The affected employees have subsequently received a breakdown of their termination payments, payble on 31 December. One employee has queried their redundancy pay. The employee commenced work as a casual employee and worked for about 12 months before converting to full-time employment. The employee has been employed full-time for about seven years.
 
The employee is claiming their redundancy pay should be based on eight years service. The company has not included service as a casual employee because the Fair Work Act (FWAct) states that a casual employee is not entitled to redundancy pay. As there was no interval between their casual employment and conversion to full-time employment, is the employee’s redundancy pay calculated on 8 years or 7 years continuous service?
 
A The first question is whether the initial employment was indeed casual employment. This will depend on the definition of a casual employee in the applicable modern award, enterprise agreement or contract of employment.

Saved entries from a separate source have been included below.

Calculated properties

We ran PBE on a 2D sheet of Ga6 S1 Se2 Te3 and found that its calculated min. direct gap is 1.110 eV.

Computed values

[PBE+D3(BJ)] Bi2BrI5 [Cm, #8], neutral Br self-interstitial, supercell size: 24 atoms, reference: pure elements (remark: doubtful): formation energy E_f = 0.4 eV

r2SCAN+U run on Li4FeAsO6 (space group C2) finished: calculated VBM–CBM gap = 2.58 eV
r2SCAN+rVV10 run on (NH4)2C8O4F4 (space group C2/m) finished: electric field gradient V_zz at O = -12.5 ×10²¹ V/m², oxygen electric field gradient (EFG) asymmetry parameter = 0.56, abs(C_Q) for O = 7.76 MHz, highest O NQR frequency = 2.21 MHz, electric field gradient V_zz at N = -0.27 ×10²¹ V/m², nitrogen electric field gradient (EFG) asymmetry parameter = 0.64
r2SCAN run on ordered SrCuSb0.5P0.5 (space group #187) finished: shear modulus G = 38.0 GPa, tensile modulus = 94.4 GPa, ν = 0.24, density ρ = 5.36 g/cc, bulk modulus of elasticity = 59.1 GPa, universal anisotropy factor A_U = 0.19
r2SCAN shifted to the HSE06 gap run on potassium vanadium oxide KVO3 (space group #57) finished: refractive index at 589 nm for light polarized along a = 1.96, refractive index along the b axis at 589 nm = 1.97, refractive index for 589 nm light polarised parallel to the c-axis = 1.81; vs expt.: refractive index 1.901 (at 589 nm, greatest principal value), refractive index 1.72 (at 589 nm, least principal value)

If the employee was truly a casual employee (ie, called in as required with no expectation of continued employment), it is presumed service finishes at the end of each engagement and therefore service would not be continuous during their casual employment.
 
Based on that presumption, the redundancy pay entitlement under the NES would be calculated on seven years continuous service with the employer, that being 13 weeks pay at the employee’s base rate of pay. However, if the nature of the work during the first 12 months of service involved working a 38-hour week and working each week, it could be argued the employee was actually a full-time employee, rather than a casual employee.
 
If the employee was initially a casual employee, then only the period of employment that included full-time or part-time employment would count as service for the purpose of calculating redundancy pay under the National Employment Standards (NES). The FWAct (s123(1)(c)) also provides that a casual employee is excluded from an entitlement to redundancy pay.